The person who most directly influenced the king's decision to suppress the play was the Archbishop of Paris, Paul Philippe Hardouin de Beaumont de Péréfixe. It was Archbishop de Beaumont de Péréfixe's responsibility as preceptor to Louis XIV, and as his religious tutor and counselor, to uphold the laws and traditions of the Catholic Church and to protect the Church against any attack against its religious tenets and its clergy.
The Archbishop considered Moliere's Tartuffe such an attack against the clergy. The title character, Tartuffe, is an amoral, hypocritical con-man who hides behind the guise of a religious zealot.
The Archbishop himself was likely influenced by members of the Compagnie du Saint-Sacrament (the Company of the Holy Sacrament), a secret society of laymen and clergy who held high positions in the Church and in the government.
The Compagnie du Saint-Sacrament brought pressure on the Archbishop to prevail on Louis XIV to issue a ban against the play for its depiction of a "holy man," as Madame Pernelle calls him in the play, and her following lines essentially convey the Archbishop's feelings towards the play itself:
MADAME PERNELLE. He is a holy man, and must be heeded;
I can't endure, with any show of patience,
To hear a scatterbrains like you attack him (1.1).

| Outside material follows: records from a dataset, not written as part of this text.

Machine-learning estimates, not calculations

| compound | space group | case | method | result |
|---|---|---|---|---|
| wurtzite GaN | P63mc | nearest-neighbour pair of Sr on the Ga sublattice and the Y_Ga substitutional defect | estimated HSE06 | binding energy, neutral complex from neutral partners 0.01 eV |
| 4H-SiC | P63mc | Be on Si's site next to Se on C's site | estimated HSE06 | binding energy (positive if they attract) (between neutral defects) 6.91 eV |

The numbers that follow are not calculations or measurements: all are machine-learned estimates of what the specified method would give. Some random noise has been added.

Checked the ML-predicted HSE06 neutral-interstitial binding energy for the dopant-decorated vacancy Te3V in diamond cubic Si (Fd-3m) after capturing B at an interstitial site and got 1.8 eV.
ML-predicted HSE06 predicts the binding energy E_b (neutral pair from neutral constituents, energy released on pairing) for the Pd-Sc pair (Pd_{i}–Sc_{i}) in zinc-blende Si0.5Ge0.5 (alloy in an ordered configuration) to be 1.2 eV.
This section concerns the Cr(110)/N-ended antiperovskite-structured Ti3AlN(001) interface after the addition of B at a coverage of 2/3 ML (remark: this method has passed no lab check, and failed one on pairs that react), whose relaxed work of separation (cost per unit area of detaching the film, with the impurity on the more favourable face) in ML-predicted r2SCAN+rVV10 is 4.2 J m-2.
Here the segregation energy (final minus initial energy as the dopant leaves the semiconductor interior for the best interface site) for one Sc atom in an interstitial position at the Nb3In/Si(111) interface (remark: an idealized interface) is given by ML-predicted r2SCAN as about -2.5 eV.
Result for the nearest-neighbour pair of Fe substituting for W and an extra Cr atom on the monolayer in 1L-WSe2, ML-predicted HSE06 level, neutral-pair binding energy (positive when the pair is more stable than its separate neutral parts): 3.2 eV.
Entry for a single Mo interstitial at the interface of Si(001) with an overlayer of a-SiO1.22N0.52 (remark: an idealized interface; a learned potential made the glass): ML-predicted r2SCAN segregation energy per dopant atom = -0.2 eV.
The ML-predicted r2SCAN relaxed interfacial work of separation for a film of Bi(0001) on MnP-structured PtSi(111) with Al at 10.5 atoms per nm² at the interface (remark: not checked against measurements) is 0.7 J m-2.
Within the ML-predicted r2SCAN approximation, the segregation energy (dopant energy at the best interface site minus that inside the semiconductor) for an interface between Pd2As and Si(001) containing a single vanadium interstitial (remark: an idealized interface) takes the value -2.1 eV.
Surrogate-model predictions

Calculations on a film of ZrMo<sub>2</sub>(111) on TiSe<sub>2</sub>(0001) with ML-estimated r2SCAN+rVV10 yield a work of separation of 2.4 J/m².
With ML-estimated r2SCAN+rVV10, we obtain for a film of ThP(100) on Mo<sub>2</sub>N(100) a work of separation of 2.39 J/m².
With ML-estimated r2SCAN+rVV10, we obtain for a film of Pd<sub>2</sub>Si(0001) on MoSi<sub>2</sub>(001) a work of separation of 3.29 J/m².
Calculations on a film of Al(111) on RbH(110) with ML-estimated r2SCAN+rVV10 (remark: this method failed a lab check: work of separation) yield a work of separation of 0.59 J/m².
Calculations on a film of SrNb<sub>4</sub>O<sub>6</sub>(001) on tetragonal BaTiO<sub>3</sub>(110) with ML-estimated r2SCAN+rVV10 (remark: this method failed a lab check: work of separation) yield a work of separation of 1.29 J/m².
With ML-estimated r2SCAN+rVV10, we obtain for I-43d Bi4Ge3O12(100) on I41/a CaWO4(001) a work of separation of 1.03 J/m².
Calculations on a film of SbI<sub>3</sub>(0001) on Li<sub>3</sub>As(10-10) with ML-estimated r2SCAN+rVV10 yield a work of separation of 0.41 J/m².
With ML-estimated r2SCAN+rVV10, we obtain for the Cu<sub>3</sub>Au(111)/Zr-terminated SrZrO<sub>3</sub>(010) (orthorhombic perovskite structure) interface (remark: this method failed a lab check: a work of adhesion's change between two substrates) a work of separation of 1.13 J/m².
With ML-estimated r2SCAN+rVV10, we obtain for a film of Hf<sub>3</sub>Si<sub>2</sub>(111) on SrZn<sub>2</sub>P<sub>2</sub>(10-11) (remark: this method failed a lab check: work of separation) a work of separation of 1.72 J/m².
Calculations on a film of Sn(110) on HfS<sub>3</sub>(001) with ML-estimated r2SCAN+rVV10 (remark: this method failed a lab check: work of separation) yield a work of separation of 0.41 J/m².
With ML-estimated r2SCAN+rVV10, we obtain for a film of FeAl<sub>3</sub>Si<sub>2</sub>(001) on LaOCl(001) (remark: this method failed a lab check: work of separation) a work of separation of 0.35 J/m².
With ML-estimated r2SCAN+rVV10, we obtain for a film of CaSO<sub>4</sub>(100) on Ag<sub>2</sub>GeS<sub>3</sub>(100) a work of separation of 0.26 J/m².
Calculations on Fm-3m ScS(100) on P4/mmm CoPt(001) with ML-estimated r2SCAN+rVV10 yield a work of separation of 2.6 J/m².
Calculations on a film of NbPd<sub>3</sub>(001) on Mo<sub>2</sub>N(001) with ML-estimated r2SCAN+rVV10 yield a work of separation of 4.13 J/m².
Calculations on a film of LaCu<sub>2</sub>(10-10) on Na(111) with ML-estimated r2SCAN+rVV10 yield a work of separation of 1.35 J/m².
With ML-estimated r2SCAN+rVV10, we obtain for the TiAl(101)/ZnF<sub>2</sub>(110) (rutile structure) interface (remark: this method failed a lab check: a work of adhesion's change between two substrates) a work of separation of 1.17 J/m².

The Archbishop even went so far as to threaten excommunication against anyone who was complicit in the performance of Tartuffe or attended a performance of the play, or, in fact, against anyone who even read it.
Interestingly, and seemingly hypocritically, although the play was banned from public performance, private performances of the play were permitted for the French aristocracy.

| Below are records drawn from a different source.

To the reader: each result here is what a machine-learned model estimates the named functional would give, not a calculation or measurement. Some random noise has been added.

For a single Au interstitial held at the vacancy-centred InV cluster in Si (Fd-3m) (remark: all defects neutral), the interstitial-to-cluster binding energy expected from ML-HSE06 is 4.40 eV.
Estimated relaxed work of separation for Pd(111)/cubic perovskite-type KTaO3(110) with a sheet density of 5.9e14 H atoms per cm² between film and substrate (remark: not checked against measurements) (ML-r2SCAN): 0.5 J/m².
Using ML-HSE06, we find that the sequential binding energy (energy with which the preformed neutral cluster holds one further neutral interstitial) for the complex formed when interstitial F joins a monovacancy with three Mg substituted in its first shell in germanium is about 4.19 eV.
With exchange and correlation described by ML-r2SCAN+rVV10, the relaxed work of adhesion for Nb(110) in contact with fluorite-type BaF2(110) across an interface containing 10.4 Al atoms per square nanometre (remark: this method failed a lab check: a work of adhesion's change between two substrates) is 0.86 J/m2.
Estimated pairing energy (isolated neutral defects minus neutral pair, positive if bound) for an interstitial O atom as a nearest neighbour of Y on a host lattice site in Ge (Fd-3m) (ML-HSE06): 1.6 eV.
With exchange and correlation described by ML-HSE06, the defect-defect binding energy for Te at a site normally held by Se and As occupying one Se site in adjacent positions in the monolayer MoSe2 lattice (remark: all defects neutral) is about 0.3 eV.
For a complex of the As_Si substitutional defect and the Co-on-Si substitution at nearest-neighbour separation in SiGe, ordered as zinc blende (the real alloy is random) (remark: all defects neutral), the binding energy at the ML-HSE06 level of theory is 1.4 eV.
The predicted neutral-interstitial binding energy for germanium containing an extra Au atom between lattice sites attached to a vacancy whose nearest neighbours include four In, using ML-HSE06, is 2.29 eV.
For the 1NN complex of one Sn atom in place of a host Ge atom with Zn occupying one Si site in SiGe, ordered as zinc blende (the real alloy is random), the neutral-pair binding energy (positive when the pair is more stable than its separate neutral parts) at the ML-HSE06 level of theory is 0.3 eV.
ML-r2SCAN+rVV10 puts the relaxed separation work for the Ir(111)/rock salt-type VN(001) interface after the addition of S at a dose of 3.3e14 cm^-2 (remark: this method has passed no lab check, and failed one on pairs that react) at 1.0 J/m2.
For a system consisting of an extra Au atom between lattice sites in the first coordination shell of a single B atom replacing In in zinc-blende InP, the ML-HSE06 pair binding energy (energy of the isolated neutral defects minus that of the neutral pair) is about 0.8 eV.
As for the Al_i defect sitting between the LaNi3 film and the Si(111) surface (remark: an idealized interface), the segregation energy (negative when the best interface site is more stable than a site inside the semiconductor) with ML-r2SCAN comes out at -2.9 eV.
Machine-learning estimates, not calculations

| formula | system | functional | remark | result |
|---|---|---|---|---|
| alpha-alumina | complex formed by a titanium atom occupying an aluminum lattice site and lithium in an interstitial position | ML-estimated HSE06 | shallow levels aren't counted | trap level Et − Ev (+1/0) 5.41 eV |
| aluminum nitride (AlN) | complex formed by a bromine atom occupying a nitrogen lattice site and a gallium atom occupying an aluminum lattice site | ML-HSE06 | shallow levels aren't counted | trap level Et − Ev (+2/0) 4.15 eV |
Machine-learning estimates, not calculations

When Pm-3m NdZn(110) on P63mc MgTe(11-20) is calculated with surrogate r2SCAN+rVV10 (remark: this method failed a lab check: work of separation), the work of separation W<sub>sep</sub> is 1.03 J/m^2.
We ran surrogate r2SCAN+rVV10 on the Ru(0001) (P6<sub>3</sub>/mmc)/CoPt(001) (P4/mmm) interface and found that its work of separation W<sub>sep</sub> is 4.91 J/m^2.
We ran surrogate r2SCAN+rVV10 on the CdCl<sub>2</sub>(0001) (R-3m)/Ag<sub>3</sub>AsS<sub>4</sub>(010) (Pmn2<sub>1</sub>) interface and found that its work of separation W<sub>sep</sub> is 0.23 J/m^2.
We ran surrogate r2SCAN+rVV10 on P21/m HfS3(001) on F-43m CdTe(110) and found that its work of separation W<sub>sep</sub> is 0.18 J/m^2.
Surrogate-model predictions

| Crystal | Functional | Remark | Ideal work of separation (W_sep) [J m⁻²] |
|---|---|---|---|
| LiC (011)/PbS (110) | estimated r²SCAN+rVV10 | - | 0.5 |
| ZrSi2 (001)/Er2O2Se (0001) | estimated r²SCAN+rVV10 | this method failed a lab check: work of separation | 1.45 |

Machine-learning estimates, not calculations

Compound & Symmetry & System & Method & Remark & Result \\
\hline
4H-SiC & - & Ag_{C}-Sb_{Si} complex & surrogate HSE06 & shallow levels aren't counted & transition level above valence band (-1/-2) 2.22 eV \\
alpha-quartz SiO2 & P3221 & Sn on Si's site next to interstitial vanadium (V, which isn't a vacancy) & surrogate HSE06 & shallow levels aren't counted & transition level above valence band (+1/0) 4.6 eV \\
monoclinic HfO₂ & - & pair made of substitutional C on the Hf site and interstitial vanadium & ML-estimated HSE06 & shallow levels aren't counted & transition level above valence band (-1/-2) 4.25 eV \\
monoclinic ZrO2 & P21/c & Sb on Zr's site next to interstitial H & surrogate HSE06 & shallow levels aren't counted & transition level above valence band (+2/0) 3.26 eV \\
α-Al₂O₃ & - & La_{Al}-Cᵢ complex & estimated HSE06 & shallow levels aren't counted & transition level above valence band (-1/-2) 5.58 eV \\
Estimates for ideal, clean interfaces

Calculations on cubic YB₆(110) with a tetragonal MnGa(001) overlayer with estimated r2SCAN+rVV10 yield a work of separation of 3.67 J/m².
With estimated r2SCAN+rVV10, we obtain for pyrochlore-type La₂Zr₂O₇(110) with an α-SrTa₂O₆(001) overlayer a work of separation of 1.39 J/m².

Estimated by a model fitted to DFT

{"compound": "ScSb(100) [Fm-3m] with a VB(010) [Cmcm] overlayer", "method": "surrogate r2SCAN+rVV10", "separation work [J m-2]": 3.65}
{"compound": "ZnTe(110) [F-43m] with a ZnTiO3(0001) [R-3] overlayer", "method": "surrogate r2SCAN+rVV10", "separation work [J m-2]": 0.45}
{"compound": "P-3m1 Zr5Te6(10-10) on R-3m KYS2(0001)", "method": "surrogate r2SCAN+rVV10", "remark": "this method failed a lab check: work of separation", "separation work [J m-2]": 0.25}
{"compound": "InGaP2(100) [P-4m2] [zincblende (110)] with a KTbS2(10-14) [R-3m] overlayer", "method": "surrogate r2SCAN+rVV10", "separation work [J m-2]": 0.61}
{"compound": "BaSrTi2O6(100) [I4mm] [perovskite (110)] with a NiFe2O4(100) [Imma] [spinel (110)] overlayer", "method": "surrogate r2SCAN+rVV10", "separation work [J m-2]": 2.59}
{"compound": "P63/mcm Zr5Si3(0001) on Pm-3m MgAg(111)", "method": "surrogate r2SCAN+rVV10", "separation work [J m-2]": 3.01}
{"compound": "Rb2PtC2(10-10) [P-3m1] with an Ir(110) [Fm-3m] overlayer", "method": "surrogate r2SCAN+rVV10", "remark": "this method failed a lab check: work of separation", "separation work [J m-2]": 0.85}
{"compound": "Pd(110) [Fm-3m] with an YPt3(110) [Pm-3m] overlayer", "method": "surrogate r2SCAN+rVV10", "separation work [J m-2]": 3.67}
Estimates for ideal, clean interfaces

Cu (001) bonded to LiNbO3 (11−20) (lithium niobate type) by ML-estimated r2SCAN+rVV10 (remark: this method failed a lab check: a work of adhesion's change between two substrates) → work of separation 0.91 J m⁻²
Fm-3m CrN(100) on P4/nmm AgLaOS(001) by ML-estimated r2SCAN+rVV10 → work of separation 1.34 J m⁻²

The rationalization was that although the common people would be misled to believe that clergy could act so hypocritically, the upper classes wouldn't be unduly influenced by the play. The irony is that the people who Moliere represented in the play as most susceptible to the hypocrisy of an impostor like Tartuffe were those who were permitted to watch the play.

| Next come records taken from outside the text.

Surrogate-model predictions

compound  space group  case  functional  remark  result
α-Al2O3  R-3c  substitutional beryllium on the aluminum sublattice paired with tin substituting for aluminum  ML-predicted HSE06  shallow levels aren't counted  +2/+1 level, VBM-referenced 0.48 eV
low quartz (SiO2)  -  nearest-neighbor pair of an extra, interstitial Li atom and Sb in place of one Si atom  ML-predicted HSE06  -  binding energy of the -2 complex 1.03 eV
polar orthorhombic HfO2  -  nearest-neighbour pair of a single H interstitial and the W_Hf substitutional defect  surrogate HSE06  -  energy released by the reaction W_Hf(-4) + H_i(-1) → W_Hf–H_i(-5) 0.07 eV
wurtzite GaN  P63mc  substitutional In on the Ga site paired with one Cu atom in an interstitial position at nearest-neighbour distance  ML-estimated HSE06  -  stabilization energy of the pair in In_Ga(0) + Cu_i(-1) → In_Ga–Cu_i(-1) 0.18 eV
4H-SiC  -  Cr(Si) diffusing via V(Si), q = +3  ML-r2SCAN  -  migration barrier 5.2 eV
zinc-blende AlAs  F-43m  nearest-neighbour pair of Ge on the Al sublattice and Li at an interstitial site  ML-predicted HSE06  -  neutral binding energy 0.13 eV
wurtzite ZnO  -  nearest-neighbor pair of antimony on the zinc site and molybdenum at a zinc site  estimated HSE06  -  association energy for Mo_Zn(+2) + Sb_Zn(+3) → Mo_Zn–Sb_Zn(+5) -2.24 eV
wurtzite AlN  -  single Ni interstitial as a nearest neighbour of a single Sc atom replacing Al  ML-estimated HSE06  shallow levels aren't counted  energy of the 0/-1 transition below the conduction band bottom 0.3 eV
CoSi2  Fm-3m  vacancy-assisted Ag on Si sites (with V_Si), fluorite-type  ML-r2SCAN  -  migration enthalpy 1.78 eV
α-BeO  -  B_Be-P_Be complex  ML-estimated HSE06  shallow levels aren't counted  thermodynamic charge transition level (0/-2) from the valence band 7.47 eV
C  Fd-3m  single Pt atom replacing C and a single S atom replacing C side by side  ML-HSE06  -  binding energy (positive if they attract) (Pt_C(-2) + S_C(0) → Pt_C–S_C(-2)) 3.39 eV
diamond cubic Si  Fd-3m  Be_i-Cr_i complex  estimated HSE06  -  binding energy of the complex formed via Be_i(0) + Cr_i(+1) → Be_i–Cr_i(+1) 0.85 eV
Estimated by a model fitted to DFT

According to surrogate r2SCAN+rVV10, cubic aluminum phosphide (110) with a cubic boron arsenide (110) overlayer has a work of separation W_sep of 1.4 J/m^2. At the surrogate r2SCAN+rVV10 level, cubic ScPt₃(111) with a cubic BaMoO₃(111) overlayer shows a work of separation W_sep of 4.1 J/m^2. At the surrogate r2SCAN+rVV10 level, cubic zinc telluride (100) with a cubic YPt₂(100) overlayer (remark: this method failed a lab check: work of separation) shows a work of separation W_sep of 1.6 J/m^2. According to surrogate r2SCAN+rVV10, P63/mmc Cr2AlC(0001) on Pm-3m AuZn(111) has a work of separation W_sep of 3.5 J/m^2. At the surrogate r2SCAN+rVV10 level, F-43m BeTe(111)B on R-3m Ba2NF(0001) shows a work of separation W_sep of 1 J/m^2. According to surrogate r2SCAN+rVV10, P6/mmm TaB2(10-12) on P212121 BaGeO3(001) (remark: this method failed a lab check: work of separation) has a work of separation W_sep of 1.5 J/m^2. According to surrogate r2SCAN+rVV10, orthorhombic beryllium silicon nitride (100) with a rhombohedral Ba₃W₂O₉(112̄0) overlayer has a work of separation W_sep of 1.8 J/m^2. At the surrogate r2SCAN+rVV10 level, Pm-3m FeNi3(110) on Fm-3m LuN(100) (remark: this method failed a lab check: work of separation) shows a work of separation W_sep of 3 J/m^2. According to surrogate r2SCAN+rVV10, cubic lanthanum nitride (100) with a monoclinic cobalt monogermanide (100) overlayer (remark: this method failed a lab check: work of separation) has a work of separation W_sep of 2.4 J/m^2. At the surrogate r2SCAN+rVV10 level, cubic cobalt disilicide (111) with a tetragonal Ti₅Te₄(100) overlayer shows a work of separation W_sep of 0.9 J/m^2. At the surrogate r2SCAN+rVV10 level, tetragonal praseodymium oxyiodide (001) with a hexagonal yttrium diboride (112̄0) overlayer (remark: this method failed a lab check: work of separation) shows a work of separation W_sep of 0.5 J/m^2. At the surrogate r2SCAN+rVV10 level, Pm-3m ThTe(111) on P63/m Ti3Se4(10-10) shows a work of separation W_sep of 2 J/m^2.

Machine-learning estimates, not calculations

Q: What does ML-predicted HSE06 give for Al on Hf's site next to Na on Hf's site in monoclinic HfO2 (remark: shallow levels aren't counted)?
A: The transition level above valence band (-2/-4) is 2.23 eV.

Task: estimate the ML-estimated HSE06 result for interstitial Li next to interstitial N in wurtzite GaN (remark: shallow levels aren't counted).
Answer: energy of the +2/+1 transition above the valence band top 1.11 eV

Another irony is that the aristocracy likely knew all too well that what Moliere was representing on stage in the character of Tartuffe was true for many members of the clergy.
Even though Moliere wrote to the king that the play wasn't intended to criticize the clergy but to enlighten the audience members and correct their wayward and sometimes hypocritical behavior, the king's ban against Tartuffe remained in place.
Moliere revised the play and changed the title to L'Imposteur (The Impostor), and the play was performed at the Théâtre du Palais-Royal in Paris in August, 1667. This version of the play was also banned, after only one performance, essentially for the same reasons.
Moliere wrote a third and final version of the play entitled Le Tartuffe, which was performed at the Théâtre du Palais-Royal in February, 1669.
By this time, the Church's and Archbishop de Beaumont de Péréfixe's influence over Louis XIV had diminished considerably, and the king intervened on Moliere's behalf to have the ban against the play lifted.
Moliere's third revision of the play was allowed to be published, and this is the version of the play that has been performed since that time.